A review by andrew61
The Art of Fielding by Chad Harbach

4.0

I really enjoyed this story of baseball and relationships in a Wisconsin university. The plot is based around five principal characters. It begins with Henry skrimshander a teenage boy playing baseball in a small town against a college team. Henry turns out to be a brilliant shortstop fielder and one of the college team Mike Schwartz charms him and his family in allowing him to take a scholarship at the college. When he arrives his roomate is Owen a gay brilliant academic who is also a good baseball player. The other two characters are head of college Guert Affenlight and his daughter Pella. Henry soon captures the attention of the major league teams but an event occurs which impacts on the lives of all five as their futures become intertwined. As in many good American novels this book has the ability to create a family of its characters whose lives the reader becomes deeply immersed in, I rapidly turned the pages anxious to know what happened next.
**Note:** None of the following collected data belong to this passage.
-7.24, 37.64], [-2.02, -3.31, 37.57], [-1.09, -0.94, 36.91], [-2.93, 0.54, 36.91], [-2.94, -5.68, 36.91], [-7.3, -2.19, 36.91], [-5.12, -7.04, 36.25], [-5.77, 1.48, 36.2], [-7.57, -0.64, 36.21], [-1.59, 0.32, 35.84], [-2.45, -6.94, 35.84], [-6.67, 0.42, 35.26], [-0.88, -1.93, 34.39], [-3.16, -4.68, 34.39], [-4.13, -8.94, 34.39], [-3.01, -7.63, 34.39], [-6.67, 0.42, 33.53], [-2.44, -6.94, 32.93], [-1.59, 0.32, 32.93], [-7.56, -0.63, 32.55], [-5.78, 1.46, 32.55], [-5.12, -7.04, 32.56], [-7.3, -2.19, 31.85], [-2.93, -5.67, 31.85], [-2.93, 0.54, 31.85], [-1.1, -0.95, 31.85], [-2.02, -3.31, 31.14], [-2.68, -7.24, 31.15], [-1.36, 0.62, 31.16], [-7.8, -0.93, 30.77], [-5.54, 1.76, 30.77], [-3.57, -8.28, 30.18], [-3.97, -5.67, 29.34], [-3.16, 1.52, 29.33], [-7.21, -0.26, 29.31], [-6.14, 1.08, 29.32], [-3.56, -8.25, 28.45], [-5.6, 1.75, 27.85], [-7.74, -0.97, 27.85], [-1.34, 0.69, 27.44], [-2.61, -7.26, 27.49], [-2.06, -3.27, 27.51], [-1.04, -0.83, 26.71], [-2.96, 0.57, 26.7], [-2.91, -5.71, 26.81], [-7.25, -2.2, 26.67], [-5.19, -7.03, 26.42], [-5.91, 1.56, 26.0], [-7.6, -0.64, 26.09], [-1.68, 0.31, 25.51], [-2.52, -6.97, 25.73], [-7.06, 0.58, 25.15], [-7.03, -3.12, 39.32], [-6.31, 3.96, 39.31], [-4.07, -2.67, 39.32], [-3.07, -1.46, 39.33], [-6.68, -5.79, 38.62], [-2.42, -0.7, 38.02], [-4.72, -3.43, 38.02], [-4.44, 3.11, 37.64], [-5.8, -4.76, 37.64], [-5.12, -0.82, 37.57], [-4.19, 1.54, 36.91], [-6.04, 3.03, 36.91], [-6.05, -3.19, 36.91], [-4.2, -4.68, 36.91], [-8.22, -4.55, 36.25], [-2.67, -1.01, 36.2], [-4.46, -3.13, 36.21], [-4.69, 2.81, 35.84], [-5.55, -4.46, 35.84], [-3.57, -2.07, 35.26], [-3.99, 0.55, 34.39], [-6.26, -2.19, 34.39], [-7.23, -6.45, 34.39], [-6.11, -5.14, 34.39], [-3.57, -2.07, 33.53], [-5.54, -4.45, 32.93], [-4.7, 2.8, 32.93], [-4.46, -3.11, 32.55], [-2.68, -1.02, 32.55], [-8.22, -4.55, 32.56], [-4.2, -4.68, 31.85], [-6.03, -3.19, 31.85], [-6.04, 3.03, 31.85], [-4.2, 1.54, 31.85], [-5.12, -0.82, 31.14], [-5.78, -4.75, 31.15], [-4.46, 3.1, 31.16], [-4.7, -3.41, 30.77], [-2.44, -0.72, 30.77], [-6.68, -5.79, 30.17], [-7.06, -3.19, 29.32], [-6.28, 4.04, 29.33], [-4.16, -2.72, 29.29], [-3.0, -1.38, 29.28], [-6.68, -5.83, 28.43], [-2.37, -0.63, 27.82], [-4.75, -3.47, 27.85], [-4.51, 3.05, 27.5], [-5.8, -4.76, 27.46], [-5.05, -0.88, 27.39], [-4.3, 1.49, 26.74], [-6.06, 3.06, 26.78], [-5.99, -3.25, 26.56], [-4.18, -4.73, 26.79], [-8.15, -4.58, 26.02], [-2.62, -0.97, 26.11], [-4.32, -3.13, 26.21], [-4.69, 2.82, 25.79], [-5.11, -4.37, 25.4], [-3.28, -2.21, 25.44]], "largest_force_eV_per_A": 0.017}, "run_times": ["structure search with the learned potential PET-MAD and D3 (260 atoms): 739 s on 16 vCPUs (AMD EPYC).", "r²SCAN+rVV10 potentials and edges of a bulk crystal in our DFT code (4 atoms): 4 s on 16 vCPUs (AMD EPYC).", "HSE06 band edges of a bulk crystal in our DFT code (4 atoms): 8 s on 16 vCPUs (Intel Xeon).", "r²SCAN+rVV10 relaxation of a slab in our DFT code, 5 runs (120 to 260 atoms): 55 to 845 s each on 16 vCPUs (AMD EPYC, Intel Xeon).", "r²SCAN+rVV10 single point of a slab in our DFT code, 5 runs (120 to 260 atoms): 111 to 406 s each on 16 vCPUs (AMD EPYC, Intel Xeon)."]}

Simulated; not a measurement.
{"series": "Guests making the same hops into vacancies of amorphous W₅₀Si₂₀N₃₀, in which only the guest changes", "guest": "Rh", "host": "amorphous W₅₀Si₂₀N₃₀", "what": "One Rh atom on a site of W, hopping into a vacancy of that site's element beside it. A real glass needn't diffuse by vacancies, which can close up, above all when it's warm.", "method": "Plane-wave PAW DFT in our DFT code, in neutral cells at the host's own lattice, with a Gaussian smearing of 0.1 eV and no vibrational terms. r²SCAN relaxed the atoms to about 0.025 eV/Å, and ran climbing-image elastic bands to 0.06, at the one k-point (¼, ¼, ¼) and without the program's default test that a top has only one unstable direction. Its energies are single points with a search for lower electronic states, on a shifted 2×2×2 mesh, with a smooth cutoff centred on 510 eV, and are extrapolated to no smearing. PBEsol and RPBE have the same structures, scaled to the host's volume in that functional, with no relaxation or search of their own, so a very low barrier can come out negative. They start from r²SCAN's state, or for a foreign guest from V to Ni afresh, with a moment on it.", "search": "The learned potential PET-MAD-S 1.6 tried 24 random vacancies, each with up to three of its nearest like atoms. 24 stayed open at both ends of a hop with a barrier, and each took its easiest such hop. r²SCAN ran 12 of them for the host's own atom, and these are among those that it confirmed. So they aren't a fair sample of all its sites, and probably favour that atom over a guest. A guest starts from that atom's band. The potential also relaxed three bowed paths for it, and r²SCAN ran the lowest that 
530, "symmetry": "B2u", "allowed_in": "infrared", "gruneisen_parameter": 0.98, "slope_cm-1_per_GPa": 2.9, "kinetic_energy_and_motion": "O 56%, Ti 43%"}, {"frequency_cm-1": 533, "symmetry": "B1g", "allowed_in": "Raman", "gruneisen_parameter": 0.73, "slope_cm-1_per_GPa": 2.2, "kinetic_energy_and_motion": "O 60%, Ti 39%"}, {"frequency_cm-1": 540, "symmetry": "B3g", "allowed_in": "Raman", "gruneisen_parameter": 1.04, "slope_cm-1_per_GPa": 3.2, "kinetic_energy_and_motion": "O 59%, Ti 41%; stretches Ti–O"}, {"frequency_cm-1": 541, "symmetry": "Ag", "allowed_in": "Raman", "gruneisen_parameter": 0.62, "slope_cm-1_per_GPa": 1.9, "kinetic_energy_and_motion": "O 63%, Ti 36%"}, {"frequency_cm-1": 545, "symmetry": "Au", "allowed_in": "neither Raman nor infrared", "gruneisen_parameter": 0.92, "slope_cm-1_per_GPa": 2.8, "kinetic_energy_and_motion": "O 55%, Ti 45%; stretches Ti–O"}, {"frequency_cm-1": 585, "symmetry": "B3u", "allowed_in": "infrared", "gruneisen_parameter": 0.97, "slope_cm-1_per_GPa": 3.2, "kinetic_energy_and_motion": "O 67%, Ti 33%"}, {"frequency_cm-1": 595, "symmetry": "B1u", "allowed_in": "infrared", "gruneisen_parameter": 0.85, "slope_cm-1_per_GPa": 2.8, "kinetic_energy_and_motion": "O 77%, Ti 21%; stretches Ti–O"}, {"frequency_cm-1": 600, "symmetry": "B2u", "allowed_in": "infrared", "gruneisen_parameter": 1.76, "slope_cm-1_per_GPa": 5.9, "kinetic_energy_and_motion": "O 82%, Ti 18%; stretches Ti–O"}, {"frequency_cm-1": 603, "symmetry": "Au", "allowed_in": "neither Raman nor infrared", "gruneisen_parameter": 1.7, "slope_cm-1_per_GPa": 5.8, "kinetic_energy_and_motion": "O 81%, Ti 19%; stretches Ti–O"}, {"frequency_cm-1": 610, "symmetry": "B1g", "allowed_in": "Raman", "gruneisen_parameter": 1.8, "slope_cm-1_per_GPa": 6.2, "kinetic_energy_and_motion": "O 98%; stretches Ti–O"}, {"frequency_cm-1": 610, "symmetry": "Au", "allowed_in": "neither Raman nor infrared", "gruneisen_parameter": 1.8, "slope_cm-1_per_GPa": 6.2, "kinetic_energy_and_motion": "O 98%; stretches Ti–O"}, {"frequency_cm-1": 610, "symmetry": "Ag", "allowed_in": "Raman", "gruneisen_parameter": 1.79, "slope_cm-1_per_GPa": 6.2, "kinetic_energy_and_motion": "O 98%; stretches Ti–O"}, {"frequency_cm-1": 611, "symmetry": "B1u", "allowed_in": "infrared", "gruneisen_parameter": 1.79, "slope_cm-1_per_GPa": 6.2, "kinetic_energy_and_motion": "O 98%; stretches Ti–O"}, {"frequency_cm-1": 622, "symmetry": "B1g", "allowed_in": "Raman", "gruneisen_parameter": 1.68, "slope_cm-1_per_GPa": 5.9, "kinetic_energy_and_motion": "O 81%, Ti 19%; stretches Ti–O"}, {"frequency_cm-1": 628, "symmetry": "B3g", "allowed_in": "Raman", "gruneisen_parameter": 1.75, "slope_cm-1_per_GPa": 6.2, "kinetic_energy_and_motion": "O 83%, Ti 17%; stretches Ti–O"}, {"frequency_cm-1": 637, "symmetry": "B2g", "allowed_in": "Raman", "gruneisen_parameter": 0.82, "slope_cm-1_per_GPa": 3.0, "kinetic_energy_and_motion": "O 64%, Ti 34%; stretches Ti–O"}, {"frequency_cm-1": 646, "symmetry": "B3g", "allowed_in": "Raman", "gruneisen_parameter": 1.71, "slope_cm-1_per_GPa": 6.2, "kinetic_energy_and_motion": "O 99%; stretches Ti–O"}, {"frequency_cm-1": 646, "symmetry": "B2g", "allowed_in": "Raman", "gruneisen_parameter": 1.71, "slope_cm-1_per_GPa": 6.2, "kinetic_energy_and_motion": "O 99%; stretches Ti–O"}, {"frequency_cm-1": 647, "symmetry": "B2u", "allowed_in": "infrared", "gruneisen_parameter": 1.71, "slope_cm-1_per_GPa": 6.2, "kinetic_energy_and_motion": "O 99%; stretches Ti–O"}, {"frequency_cm-1": 647, "symmetry": "B3u", "allowed_in": "infrared", "gruneisen_parameter": 1.71, "slope_cm-1_per_GPa": 6.2, "kinetic_energy_and_motion": "O 99%; stretches Ti–O"}, {"frequency_cm-1": 668, "symmetry": "Au", "allowed_in": "neither Raman nor infrared", "gruneisen_parameter": 1.28, "slope_cm-1_per_GPa": 4.8, "kinetic_energy_and_motion": "O 90%; stretches Ti–O"}, {"frequency_cm-1": 675, "symmetry": "B3u", "allowed_in": "infrared", "gruneisen_parameter": 1.42, "slope_cm-1_per_GPa": 5.4, "kinetic_energy_and_motion": "O 81%, Ti 19%; stretches Ti–O"}, {"frequency_cm-1": 686, "symmetry": "B2u", "allowed_in": "infrared", "gruneisen_parameter": 1.21, "slope_cm-1_per_GPa": 4.7, "kinetic_energy_and_motion": "O 91%; stretches Ti–O"}, {"frequency_cm-1": 692, "symmetry": "Ag", "allowed_in": "Raman", "gruneisen_parameter": 1.44, "slope_cm-1_per_GPa": 5.6, "kinetic_energy_and_motion": "O 82%, Ti 17%; stretches Ti–O"}, {"frequency_cm-1": 716, "symmetry": "B3g", "allowed_in": "Raman", "gruneisen_parameter": 1.02, "slope_cm-1_per_GPa": 4.1, "kinetic_energy_and_motion": "O 78%, Ti 22%; stretches Ti–O"}, {"frequency_cm-1": 724, "symmetry": "B1u", "allowed_in": "infrared", "gruneisen_parameter": 1.27, "slope_cm-1_per_GPa": 5.2, "kinetic_energy_and_motion": "O 73%, Ti 26%; stretches Ti–O"}, {"frequency_cm-1": 736, "symmetry": "B2g", "allowed_in": "Raman", "gruneisen_parameter": 1.24, "slope_cm-1_per_GPa": 5.1, "kinetic_energy_and_motion": "O 75%, Ti 25%; stretches Ti–O"}, {"frequency_cm-1": 754, "symmetry": "B2u", "allowed_in": "infrared", "gruneisen_parameter": 1.23, "slope_cm-1_per_GPa": 5.2, "kinetic_energy_and_motion": "O 95%; stretches Ti–O"}, {"frequency_cm-1": 770, "symmetry": "B3u", "allowed_in": "infrared", "gruneisen_parameter": 1.21, "slope_cm-1_per_GPa": 5.3, "kinetic_energy_and_motion": "O 94%; stretches Ti–O"}, {"frequency_cm-1": 789, "symmetry": "B1g", "allowed_in": "Raman", "gruneisen_parameter": 1.31, "slope_cm-1_per_GPa": 5.8, "kinetic_energy_and_motion": "O 98%; stretches Ti–O"}, {"frequency_cm-1": 799, "symmetry": "Ag", "allowed_in": "Raman", "gruneisen_parameter": 1.29, "slope_cm-1_per_GPa": 5.8, "kinetic_energy_and_motion": "O 97%; stretches Ti–O"}, {"frequency_cm-1": 842, "symmetry": "B1u", "allowed_in": "infrared", "gruneisen_parameter": 1.08, "slope_cm-1_per_GPa": 5.1, "kinetic_energy_and_motion": "O 87%; stretches Ti–O"}, {"frequency_cm-1": 856, "symmetry": "B3g", "allowed_in": "Raman", "gruneisen_parameter": 1.24, "slope_cm-1_per_GPa": 6.0, "kinetic_energy_and_motion": "O 88%; stretches Ti–O"}, {"frequency_cm-1": 857, "symmetry": "B2g", "allowed_in": "Raman", "gruneisen_parameter": 1.07, "slope_cm-1_per_GPa": 5.2, "kinetic_energy_and_motion": "O 86%; stretches Ti–O"}, {"frequency_cm-1": 866, "symmetry": "B2g", "allowed_in": "Raman", "gruneisen_parameter": 1.23, "slope_cm-1_per_GPa": 6.0, "kinetic_energy_and_motion": "O 89%; stretches Ti–O"}, {"frequency_cm-1": 887, "symmetry": "B1g", "allowed_in": "Raman", "gruneisen_parameter": 0.93, "slope_cm-1_per_GPa": 4.6, "kinetic_energy_and_motion": "O 79%, Ti 20%; stretches Ti–O"}, {"frequency_cm-1": 900, "symmetry": "Au", "allowed_in": "neither Raman nor infrared", "gruneisen_parameter": 1.06, "slope_cm-1_per_GPa": 5.4, "kinetic_energy_and_motion": "O 84%, Ti 16%; stretches Ti–O"}, {"frequency_cm-1": 906, "symmetry": "Ag", "allowed_in": "Raman", "gruneisen_parameter": 1.02, "slope_cm-1_per_GPa": 5.2, "kinetic_energy_and_motion": "O 84%, Ti 16%; stretches Ti–O"}, {"frequency_cm-1": 910, "symmetry": "B3u", "allowed_in": "infrared", "gruneisen_parameter": 1.02, "slope_cm-1_per_GPa": 5.2, "kinetic_energy_and_motion": "O 82%, Ti 18%; stretches Ti–O"}, {"frequency_cm-1": 917, "symmetry": "B1u", "allowed_in": "infrared", "gruneisen_parameter": 1.07, "slope_cm-1_per_GPa": 5.5, "kinetic_energy_and_motion": "O 84%, Ti 16%; stretches Ti–O"}], "bulk_modulus_GPa": 178, "percent_change_of_axes_for_1_percent_of_volume": {"a": 0.31, "b": 0.39, "c": 0.3}}, "ground_state": {"method": "r²SCAN", "program": "dft", "energy_above_hull_meV_per_atom": 1, "magnetic_order": "none"}, "notes_on_the_results": {"notes": ["A separate calculation of its harmonic spectrum, by frozen waves, found no imaginary mode at its own wavevectors."]}, "run_times": {"this_property": ["r²SCAN relaxation in a fixed cell, 6 runs (68 atoms, 60 k-points): from 48 s (1 step) to 2.0 min (6 steps) on 16 vCPUs (AMD EPYC), summing to 8.8 min.", "r²SCAN DFPT Γ-point phonons with their ground state, 3 runs (68 atoms, 12 k-points): 4.5 to 5.7 min each on 16 vCPUs (Intel Xeon), summing to 15 min.", "Together these used 6.4 vCPU-hours."]}}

It didn't matter that I had no idea about what or how a baseball game works because there was a tension in the narrative which meant I was hooked. The writer also created a sense of place and I could easily see Henry, and Owen wandering the college in a Wisconsin dominated by the great lakes. I know that many readers may baulk at some of the resolution of the book but sometimes in a book you want to come away feeling that all is right in the world you have immersed yourself in and I was sorry to put the book down and lose the interaction I had enjoyed with the characters. Good escapism and well worth the journey. It is also interesting to wonder why baseball seems to lend itself to good fiction when other sports don't work as well.